A development mule (test mule, or simply mule) in the automotive industry is a testbed vehicle equipped with prototype components requiring evaluation. They are often camouflaged to deceive competitors and thwart a curious automotive press.
Mules are necessary because automakers must assess new aspects of vehicles for both strengths and weaknesses before production. Mules are drivable, often pre-production, vehicles, sometimes years away from realization and coming after a concept car that preceded the design of critical mechanical components.
Mules may also have advanced chassis and powertrain designs from a prospective vehicle that need testing, which can be effectively concealed in the body and interior of a similarly sized production model.

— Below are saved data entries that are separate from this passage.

Relaxed structures from a DFT study of interstitial Ta in B4C (Cm)

They can include metastable forms and reference structures, such as a clean host or a free molecule. Learned potentials proposed many of the starting structures, and made any amorphous part.

A periodic cell (B252C63Ta, charge -1), relaxed in r2SCAN with forces of up to 0.15 eV/Å left:
316
Lattice="1.4589 0 13.2618 -10.6971 -8.391 -4.4211 10.6971 -8.391 4.4211" pbc="T T T"
B -8.327 -9.313 -3.058
B -8.322 -7.507 -3.065
B -5.374 -9.773 -2.156
B -5.381 -7.02 -2.14
B -4.499 -11.198 -1.639
B -8.885 -8.408 -1.62
B -4.499 -5.596 -1.627
B -6.298 -11.192 -1.524
B -6.302 -5.596 -1.51
C -5.247 -8.402 -1.326
B -6.587 -8.379 -0.851
B -2.201 -5.593 -0.863
B -2.21 -11.19 -0.848
C -3.552 -11.197 -0.35
C -7.922 -8.377 -0.337
C -3.537 -5.596 -0.344
C -2.632 -13.993 -0.029
B -4.376 -8.397 -0.007
C -2.651 -8.415 -0.042
C -2.651 -2.795 -0.029
B 0.001 -0.009 0.015
B 0.873 -15.356 0.534
B -3.49 -12.556 0.514
B 0.875 -12.629 0.529
B -3.506 -9.838 0.515
B 0.865 -9.759 0.523
B -7.848 -9.721 0.532
B -7.875 -7.02 0.529
B -3.491 -6.962 0.515
B -3.508 -4.233 0.521
B 0.881 -4.171 0.454
B 0.867 -1.45 0.542
B -0.538 -6.58 1.237
B 2.426 -6.526 1.23
B 2.4 -4.704 1.246
B -1.99 -14.895 1.341
B -1.985 -13.095 1.336
B -1.994 -9.315 1.333
B -1.978 -7.532 1.298
B -6.36 -6.487 1.342
B -0.58 -4.72 1.297
B -1.994 -3.702 1.326
B -1.998 -1.901 1.347
B -0.57 -15.883 1.44
B -0.569 -12.105 1.429
B 2.376 -12.077 1.353
B -6.345 -10.257 1.357
B -0.578 -10.292 1.427
B 2.36 -10.268 1.358
B -4.935 -9.292 1.428
B -4.934 -7.479 1.425
B -0.577 -0.919 1.446
B 1.029 -7.097 2.103
B 0.96 -4.176 2.161
B 0.943 -15.371 2.282
B -3.419 -12.57 2.261
B 0.942 -12.608 2.276
B 5.315 -12.567 2.277
B -3.425 -9.822 2.264
B 5.317 -9.816 2.264
B -7.769 -9.715 2.283
B 0.891 -9.733 2.302
B -7.794 -7 2.277
B -3.407 -6.975 2.263
B 5.334 -6.974 2.253
B -3.428 -4.222 2.269
B 5.324 -4.227 2.262
B 0.918 -1.458 2.307
B -0.103 -5.806 2.626
B 1.906 -5.672 2.629
B -2.549 -13.991 2.782
B 1.801 -11.17 2.792
B -2.546 -8.417 2.794
B 6.196 -8.395 2.781
B -2.573 -2.787 2.808
B 0.009 -11.184 2.904
B -4.343 -8.389 2.896
B 4.395 -8.387 2.883
C 1.079 -13.988 3.102
C -3.287 -11.203 3.085
C 5.438 -11.188 3.095
C -7.655 -8.361 3.114
C 0.945 -8.341 3.081
C -3.279 -5.601 3.092
C 5.482 -5.605 3.081
C 1.001 -2.838 3.12
B 4.143 -5.589 3.549
B -0.265 -13.985 3.571
B -4.616 -11.172 3.581
B 4.095 -11.181 3.574
B -9.008 -8.374 3.567
B 8.486 -8.397 3.581
B -4.609 -5.602 3.6
B -0.421 -7.891 3.656
B -0.385 -3.148 3.748
C 2.816 -5.613 4.049
C -1.604 -13.988 4.072
C -5.946 -11.169 4.101
C 2.757 -11.179 4.08
C -1.693 -8.521 4.128
C 7.142 -8.394 4.073
C -0.673 -6.322 4.054
C -5.964 -5.594 4.079
C -1.72 -2.694 4.131
B 1.947 -13.981 4.424
C 3.679 -13.98 4.399
B -2.44 -11.228 4.425
C -0.702 -11.209 4.399
B 6.311 -11.188 4.414
B -6.793 -8.377 4.433
C -5.062 -8.385 4.403
B 1.867 -8.367 4.381
C 3.651 -8.384 4.369
B -2.311 -5.62 4.37
B 6.335 -5.599 4.411
Ta 0.785 -4.807 4.355
C 3.689 -2.774 4.4
B 1.937 -2.736 4.439
B -1.557 -12.641 4.944
B 2.815 -12.54 4.945
B -1.572 -9.821 4.929
B 2.789 -9.804 4.921
B 7.19 -9.755 4.939
B 2.824 -6.978 4.929
B 7.197 -7.037 4.939
B -5.922 -9.813 4.956
B -1.713 -7.195 4.975
B -5.927 -6.948 4.954
B 2.905 -4.207 4.987
B -1.529 -4.038 4.996
B 4.313 -9.287 5.744
B -0.048 -15.861 5.769
B 4.329 -13.078 5.76
B -0.049 -12.099 5.763
B 5.747 -12.097 5.845
B -0.059 -10.3 5.759
B 5.738 -10.277 5.839
B -4.415 -9.292 5.774
B 1.35 -9.29 5.836
B -4.426 -7.483 5.78
B 4.327 -7.49 5.753
B 5.753 -6.503 5.842
B -0.071 -6.445 5.795
B -2.98 -4.69 5.813
B 5.769 -4.687 5.846
B 4.373 -3.673 5.786
B -0.048 -0.871 5.772
B 1.381 -14.886 5.86
B 1.377 -13.075 5.857
B -3.002 -12.124 5.856
B -3.007 -10.314 5.859
B -7.373 -9.293 5.858
B -7.372 -7.48 5.862
B 1.362 -7.461 5.872
B -3.035 -6.474 5.87
B 1.412 -1.801 5.893
B 1.419 -3.573 6.035
B -0.135 -4.563 6.136
B -1.484 -12.624 6.693
B 2.895 -12.555 6.691
B -5.858 -9.811 6.698
B -1.493 -9.789 6.686
B 2.88 -9.803 6.673
B 7.257 -9.765 6.686
B -5.862 -6.969 6.704
B -1.491 -7.027 6.692
B 2.893 -6.957 6.683
B 7.267 -7.019 6.687
B 2.961 -4.174 6.748
B -1.605 -4.127 6.795
B 3.782 -13.975 7.211
B -0.614 -11.202 7.205
B -4.986 -8.391 7.219
B 3.762 -8.387 7.196
B 3.83 -2.765 7.227
B 1.981 -13.977 7.328
B -2.408 -11.204 7.322
B 6.334 -11.191 7.307
B -6.782 -8.394 7.335
B 1.963 -8.387 7.311
B 10.713 -8.404 7.337
B -0.714 -5.574 7.335
B 6.352 -5.595 7.312
B -2.451 -5.606 7.367
B 2.025 -2.742 7.379
C -1.341 -13.983 7.53
C -5.727 -11.195 7.511
C 3.017 -11.175 7.508
C -1.369 -8.411 7.515
C 7.398 -8.387 7.518
C -5.739 -5.591 7.522
C 3.006 -5.577 7.518
C -1.378 -2.718 7.572
B 1.674 -11.19 7.981
B -2.71 -8.386 7.986
B 6.055 -8.4 7.984
B 1.656 -5.598 7.996
C 0.338 -11.202 8.493
C -4.043 -8.391 8.511
C 4.713 -8.396 8.483
C 0.326 -5.609 8.54
B -0.475 -13.989 8.845
C 1.257 -13.985 8.821
B -4.855 -11.193 8.831
C -3.126 -11.197 8.81
B 3.889 -11.188 8.831
C 5.622 -11.189 8.803
C -7.506 -8.401 8.83
B -0.498 -8.41 8.828
C 1.239 -8.402 8.799
B 8.263 -8.363 8.848
C 10.002 -8.375 8.827
C -3.168 -5.61 8.832
B 3.89 -5.592 8.83
C 5.625 -5.591 8.798
C 1.264 -2.776 8.834
B -4.887 -5.6 8.857
B -0.482 -2.774 8.852
B 0.382 -9.841 9.349
B 4.769 -7.033 9.342
B 0.401 -15.421 9.367
B -3.983 -12.633 9.352
B 0.393 -12.554 9.366
B 4.764 -12.625 9.357
B -3.99 -9.757 9.36
B 4.767 -9.756 9.353
B 9.13 -9.777 9.363
B -4.009 -7.035 9.378
B 0.38 -6.98 9.364
B 9.143 -6.942 9.365
B -4.01 -4.167 9.374
B 0.391 -4.221 9.366
B 4.774 -4.154 9.355
B 0.393 -1.347 9.374
B 1.905 -14.886 10.19
B 1.902 -13.086 10.188
B -2.477 -12.097 10.177
B 6.283 -12.091 10.154
B -2.481 -10.299 10.175
B 6.282 -10.283 10.177
B 1.892 -9.304 10.159
B 1.893 -7.508 10.164
B -2.49 -6.5 10.187
B 3.323 -6.512 10.249
B 6.275 -6.492 10.166
B -2.49 -4.696 10.186
B 6.276 -4.703 10.174
B 1.901 -3.688 10.185
B 1.899 -1.885 10.195
B -1.046 -14.902 10.273
B -1.051 -13.084 10.274
B 3.322 -12.097 10.268
B -5.434 -10.29 10.269
B 3.32 -10.282 10.261
B -1.059 -9.318 10.263
B 7.696 -9.268 10.283
B -1.067 -7.503 10.263
B 7.698 -7.459 10.274
B -5.448 -6.511 10.289
B 3.327 -4.682 10.255
B -1.06 -3.696 10.268
B -1.051 -1.881 10.283
B 0.469 -15.412 11.118
B 0.464 -12.568 11.114
B 4.843 -12.613 11.104
B 0.459 -9.83 11.097
B 4.843 -9.77 11.099
B 9.211 -9.779 11.117
B 0.452 -6.992 11.089
B 4.847 -7.023 11.086
B 9.212 -6.951 11.116
B 0.456 -4.213 11.095
B 4.846 -4.174 11.097
B 0.461 -1.369 11.123
B 1.341 -13.989 11.635
B 5.715 -11.195 11.619
B 1.333 -8.415 11.6
B 10.086 -8.369 11.636
B 5.716 -5.601 11.61
B 1.334 -2.792 11.629
B -0.454 -13.992 11.743
B 3.917 -11.191 11.74
B -0.465 -8.409 11.731
B 8.293 -8.373 11.743
B 3.931 -5.598 11.694
B -0.462 -2.795 11.747
C 0.591 -11.195 11.936
C 4.994 -8.391 11.918
C 0.583 -5.605 11.867
B 3.617 -13.988 12.422
B 7.981 -11.199 12.432
B 3.644 -8.437 12.361
B 8.006 -5.594 12.399
B 3.628 -2.79 12.408
C 2.283 -13.994 12.932
C 6.638 -11.205 12.925
C 2.305 -8.447 12.851
C 11.047 -8.385 12.92
C 6.665 -5.6 12.901
C 2.286 -2.789 12.906
B 1.485 -5.608 13.147
C 3.215 -5.614 13.138
C 3.193 -11.194 13.241
B 5.856 -8.399 13.242
C 7.582 -8.398 13.23
B 1.461 -11.198 13.261
B 2.397 -7.062 13.648
B 6.706 -9.84 13.778
B 6.73 -6.963 13.766
B 8.219 -9.297 14.6
B 8.229 -7.499 14.597
B 5.25 -13.079 14.709
B 5.263 -9.298 14.68
B 5.293 -7.489 14.653
B 5.268 -3.715 14.669
C 11.29 -8.39 16.373

A periodic cell (B252C63Ta, net moment 1 μB), relaxed in r2SCAN with forces of up to 0.26 eV/Å left:
316
Lattice="1.4589 0 13.2618 -10.6971 -8.391 -4.4211 10.6971 -8.391 4.4211" pbc="T T T"
B -8.316 -9.296 -3.077
B -8.319 -7.494 -3.078
B -5.368 -9.768 -2.161
B -5.378 -7.02 -2.157
B -4.497 -11.188 -1.636
B -8.88 -8.393 -1.632
B -4.506 -5.593 -1.639
B -6.291 -11.188 -1.527
B -6.3 -5.593 -1.53
C -5.245 -8.395 -1.326
B -2.216 -11.189 -0.857
B -6.591 -8.399 -0.868
B -2.212 -5.595 -0.869
C -3.551 -11.188 -0.339
C -7.926 -8.39 -0.345
C -3.55 -5.594 -0.345
C -2.638 -13.985 -0.022
B -0.012 -11.189 0.011
B -4.378 -8.396 -0.013
C -2.641 -8.395 -0.026
C -2.642 -2.792 -0.027
B 0.871 -15.346 0.528
B 0.871 -12.622 0.528
B -3.502 -12.549 0.524
B -7.879 -9.753 0.515
B -3.508 -9.831 0.519
B 0.863 -9.748 0.533
B -7.883 -7.034 0.517
B -3.493 -6.968 0.498
B 0.885 -7.029 0.513
B -3.491 -4.221 0.498
B 0.891 -4.154 0.506
B 0.863 -1.437 0.533
B -1.997 -14.885 1.348
B -1.996 -13.085 1.348
B 2.378 -12.083 1.343
B -6.374 -10.291 1.337
B 2.38 -10.28 1.346
B -1.995 -9.296 1.347
B -1.98 -7.495 1.338
B -6.381 -6.493 1.325
B 2.411 -6.498 1.313
B 2.416 -4.689 1.307
B -1.978 -3.689 1.335
B -1.996 -1.89 1.348
B -0.575 -15.868 1.44
B -0.575 -12.1 1.439
B -0.576 -10.282 1.441
B -4.953 -9.305 1.432
B -4.953 -7.478 1.427
B -0.544 -6.495 1.423
B -0.54 -4.682 1.418
B -0.575 -0.905 1.442
B -3.444 -6.997 2.241
B -3.438 -4.192 2.243
B 0.993 -4.16 2.24
B 0.945 -15.359 2.276
B -3.436 -12.565 2.273
B 0.945 -12.608 2.276
B 5.319 -12.557 2.263
B -7.809 -9.77 2.263
B -3.432 -9.83 2.266
B 0.936 -9.758 2.281
B 5.329 -9.812 2.26
B -7.798 -7.019 2.274
B 0.981 -7.015 2.251
B 5.33 -6.969 2.268
B 5.331 -4.22 2.269
B 0.938 -1.425 2.281
B 1.885 -5.589 2.742
B -2.561 -13.985 2.793
B 1.816 -11.183 2.79
B -2.561 -8.414 2.793
B 6.199 -8.392 2.785
B -2.558 -2.776 2.795
B 0.019 -11.187 2.908
B -4.353 -8.429 2.908
B 4.405 -8.392 2.893
B 0.138 -5.574 2.862
C -3.163 -5.595 3.023
C 1.075 -13.984 3.102
C -3.309 -11.193 3.106
C 5.452 -11.185 3.096
C -7.678 -8.395 3.091
C 1.047 -8.38 3.102
B -4.61 -5.587 3.051
C 5.464 -5.595 3.093
C 1.058 -2.803 3.098
B -0.271 -13.984 3.571
B -4.655 -11.213 3.576
B 4.105 -11.178 3.553
B -9.023 -8.401 3.574
B 8.48 -8.389 3.564
B -0.286 -8.333 3.635
B 4.125 -5.593 3.57
B -0.278 -2.85 3.621
C -5.827 -5.593 4.01
C -1.608 -13.985 4.078
C -5.999 -11.21 4.071
C 2.771 -11.187 4.076
C -1.647 -8.408 4.096
C 7.145 -8.392 4.082
B -2.012 -5.616 4.11
C 2.784 -5.591 4.068
C -1.636 -2.785 4.093
C -0.474 -5.543 4.318
B 1.945 -13.984 4.419
C 3.674 -13.984 4.384
B -2.434 -11.199 4.43
C -0.701 -11.197 4.398
B 6.32 -11.184 4.409
C -5.094 -8.473 4.397
B -6.818 -8.419 4.411
B 1.941 -8.389 4.41
C 3.676 -8.392 4.384
B 10.684 -8.388 4.433
B 6.325 -5.594 4.416
B 1.945 -2.796 4.412
C 3.679 -2.796 4.386
B -1.554 -12.632 4.948
B 2.815 -12.544 4.937
B -5.972 -9.873 4.945
B 2.815 -9.824 4.936
B 7.188 -9.748 4.941
B -5.901 -6.99 4.912
B 2.813 -6.953 4.931
B 7.194 -7.031 4.945
B 2.818 -4.231 4.933
B -1.564 -9.77 4.955
B -1.781 -7.104 5.032
B -1.724 -4.111 5.009
Ta -3.769 -5.601 5.188
B 4.316 -13.086 5.746
B -0.051 -6.494 5.674
B -0.031 -4.683 5.687
B -0.046 -15.876 5.766
B -0.046 -12.094 5.766
B -0.052 -10.293 5.76
B -4.477 -9.404 5.79
B 1.369 -9.301 5.845
B 4.32 -9.286 5.758
B -4.491 -7.685 5.83
B -7.378 -7.478 5.838
B 1.366 -7.482 5.838
B 4.32 -7.487 5.755
B 5.746 -6.502 5.848
B 5.748 -4.686 5.848
B 1.378 -3.7 5.846
B 4.324 -3.699 5.756
B 1.373 -1.885 5.846
B -0.05 -0.894 5.76
B 1.381 -14.893 5.856
B 1.38 -13.075 5.856
B -2.994 -12.114 5.862
B 5.747 -12.104 5.851
B -3.004 -10.308 5.879
B 5.743 -10.274 5.855
B -7.403 -9.31 5.851
B -2.981 -7.086 6.338
B -2.967 -4.111 6.323
B -1.478 -12.618 6.698
B 2.899 -12.558 6.694
B -5.916 -9.854 6.708
B -1.474 -9.77 6.718
B 2.885 -9.806 6.684
B 7.265 -9.749 6.688
B -1.303 -7.141 6.707
B -5.889 -7.008 6.71
B 2.878 -6.963 6.683
B 7.261 -7.014 6.695
B 2.884 -4.221 6.685
B -1.298 -4.042 6.71
B 3.774 -13.985 7.206
B -0.606 -11.195 7.213
B 3.753 -8.38 7.2
B -0.639 -5.594 7.189
B 3.757 -2.805 7.201
B 1.976 -13.984 7.331
B -2.396 -11.197 7.334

If no comparable vehicle is available in-house or an external benchmark is being used mules may be based on another manufacturer's model. For example, in the 1970s the new powertrain package of first-generation Ford Fiesta was developed using mules based on the then class-leading Fiat 127, as Ford had no comparable compact model of similar size to utilize.
Mules are also used to conceal styling changes and visible telltales of performance alterations in near-production vehicles, receiving varying degrees of camouflage to deceive rival makers and thwart a curious automotive press. Such alterations can span from distracting shrinkwrap designs to substituting crude cylindric shapes for taillights, non-standard wheels, or assemblages of plastic and tape to hide a vehicle's shape and design elements.
Development mules are often used very heavily during testing and scrapped. Occasionally they are acquired by members of the automaker's engineering team or executives overseeing the design process.